For insurance density and insurance penetration, countries or regions like Japan, South Korea, Singapore, Hong Kong and Taiwan are “more mature, but their growth will be slow” relative to the rest of the region. Underdeveloped markets like China and India, are showing “aggressive growth,” said Celent.

On insurance distribution in the region, the consulting firm found that tied agency forces are the “largest” life insurance distribution channel, while bancassurance and direct marketing are “growing fast” in many countries.

For example, in Japan, bancassurance has taken up 51% of the annuities market. In China, bancassurance took over 30% market share in 2008, while in Hong Kong, bancassurance has taken up around 20% market share in the property/casualty sector and 30% in the life sector.

Celent said Asia-Pacific insurance business is expected to experience some changes, including changing product preference, with customers going back to basics with traditional protection insurance products and health protection products.

Other changes include shrinking demand for nonlife insurance; unfavorable insurer investment results that may lead to price increases for some products; insurers seeking effective ways to lower expense ratios and operating costs to remain profitable amid the global financial crisis; and more attention paid to risk management.

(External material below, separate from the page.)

| formula | case | theory | remark | result |
|---|---|---|---|---|
| vitreous Ta₂O₅ | reaction Ta-O + H2 → Ta-H + H-O of one molecule with one Ta-O bond, at one 1.95 Å bond picked as typical, with the attacked Ta bonded to 6 O, and the leaving O to 2 Ta at an angle of 145° to the bond, with the molecule beside it, before it reacts | r2SCAN+rVV10 | a learned potential made the glass | partial charge of the attacked tantalum from Bader analysis 3.03 e; leaving O Bader charge -1.15 e; Bader charge of the molecule's attacking hydrogen -0.07 e; transferred-H Bader charge 0.07 e |
| vitreous Al₂SiO₅ | reaction Si-O + H2O → Si-OH + H-O of one molecule with one Si-O bond, at one 1.66 Å bond picked as typical, with the attacked Si bonded to 4 O, and the leaving O to 1 Si and 2 Al at angles of 106° and 116° to the bond | r2SCAN+rVV10 | a learned potential made the glass; other bonds change too; the highest of 2 saddles; rough, as the saddle's unstable mode wasn't resolved; the attacked bond doesn't fully break; a higher saddle may lie on the way | ZPE correction to the barrier measured from the separated reactants (free gas and empty glass) 0.07 eV |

Celent also noted that mergers and acquisitions activities are “becoming increasingly popular” worldwide.

Asian Markets

According to Celent's survey, in Japan, there are 30 nonlife insurers, including 25 local and five joint ventures or foreign companies, and 42 life insurers including 29 local, 13 joint ventures or foreign insurers, with local insurers dominating the market. The market is “concentrated” with the top five life insurers controlling 55% of the market, while the top five nonlife insurers control 83% of business.

In China, there are 47 nonlife insurers, including 31 local and 16 foreign companies, and 56 life insurers, including 30 local and 26 joint ventures. It is also a “concentrated” market, with the top five nonlife and life insurers, respectively, accounting for 75.5% and 78.5% market share, while foreign insurers only account for 1.2% and 4.9% in the nonlife and life sectors, respectively.

In Hong Kong, the market is “very open and fragmented,” with 130 nonlife and 65 life insurers operating. The top five nonlife insurers and life insurers respectively account for 24.8% and 55.8% of market share.

In South Korea, with contributions from new sales channels such as bancassurance, telemarketing, home shopping networks and the innovative products that foreign insurers developed, the market share of foreign insurers grew from 8% in 2001 to 18.9% in 2006.

In India, there are 20 nonlife and 21 life insurers. With favorable policies introduced by domestic regulators, foreign insurers are encouraged to form joint ventures with local companies by taking up the maximum market share of 26% in joint ventures. State-owned Life Insurance Corporation of India still takes in 86% of total premiums.

On the nonlife side, the relevant business in India was nationalized in 1972 as the General Insurance Corporation of India, a holding company that included four major subsidiaries, which takes up 71% market share in premium income.

In Singapore, there are more than 50 nonlife insurers and 18 life insurers. The domestic nonlife insurance market has “moderate” market concentration, with the top five insurers accounting for 43% of the market in 2007, while the top five life insurers accounted for 77%.